Why does the U.S. continue to drop, despite economic growth?

The United Nations has produced the World Happiness Report using data from Gallup World Poll surveys since 2012. In that same time frame, the U.S. has dropped from its highest place — 13th — to its lowest of 19th in 2019′s report.

Except for its 10th-place ranking for income, the US did not rank in the top 10 on measures that make up a happy country in the report, placing 12th for generosity, 37th for social support, 61st for freedom and 42nd for corruption.

The report directly points to the country’s issues with addiction and high-use of digital media as reasons for its declining happiness.

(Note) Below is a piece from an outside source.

crystal; system; method; remark; result
reaction H2O* + O* → 2 OH* on Si-terminated C54-TiSi2(111); -; harmonic transition-state theory on RPBE//rev-vdW-DF2; -; "log10 of the forward rate constant in s⁻¹ (200 °C, per site at unit coverages) 11.3; log10 of the forward rate constant in s⁻¹ (300 °C, per site at unit coverages) 11.3; log10 of the forward rate constant in s⁻¹ (400 °C, per site at unit coverages) 11.4; log10 of the backward rate constant in s⁻¹ (300 °C, per site at unit coverages) 10.5"
θ-TaN(0001), with a full layer of NH in the places of the next N; HfCl4 adsorbed, lateral cell area: 0.89 nm²; optB88-vdW//r²SCAN+rVV10; "not checked against measurements; its electronic state is in doubt"; molecular adsorption energy (negative if bound) -1.26 eV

“This year’s report provides sobering evidence of how addictions are causing considerable unhappiness and depression in the U.S.,” said report co-author Jeffrey Sachs. “Addictions come in many forms, from substance abuse to gambling to digital media. The compulsive pursuit of substance abuse and addictive behaviors is causing severe unhappiness.”

From a policy standpoint, Sachs says the U.S. has failed to react to the issues it faces, such as obesity rates being among the highest in the world; rising rates of adolescent depression; rising age-adjusted suicide rates since the year 2000; a searing opioid epidemic; and falling overall life expectancy

[Via World Happiness Report]

“In view of the multiple addictive epidemics underway in the United States that are contributing to shockingly adverse public health outcomes," Sachs wrote, "... one would expect a major public policy response.

"Yet the shocking truth is that U.S. public health responses have been small, even insignificant, to date. If anything, the epidemics expose the remarkable power of corporate vested interests in American political life, power that is so great that it has forestalled any effective responses that would jeopardize corporate profits and control.”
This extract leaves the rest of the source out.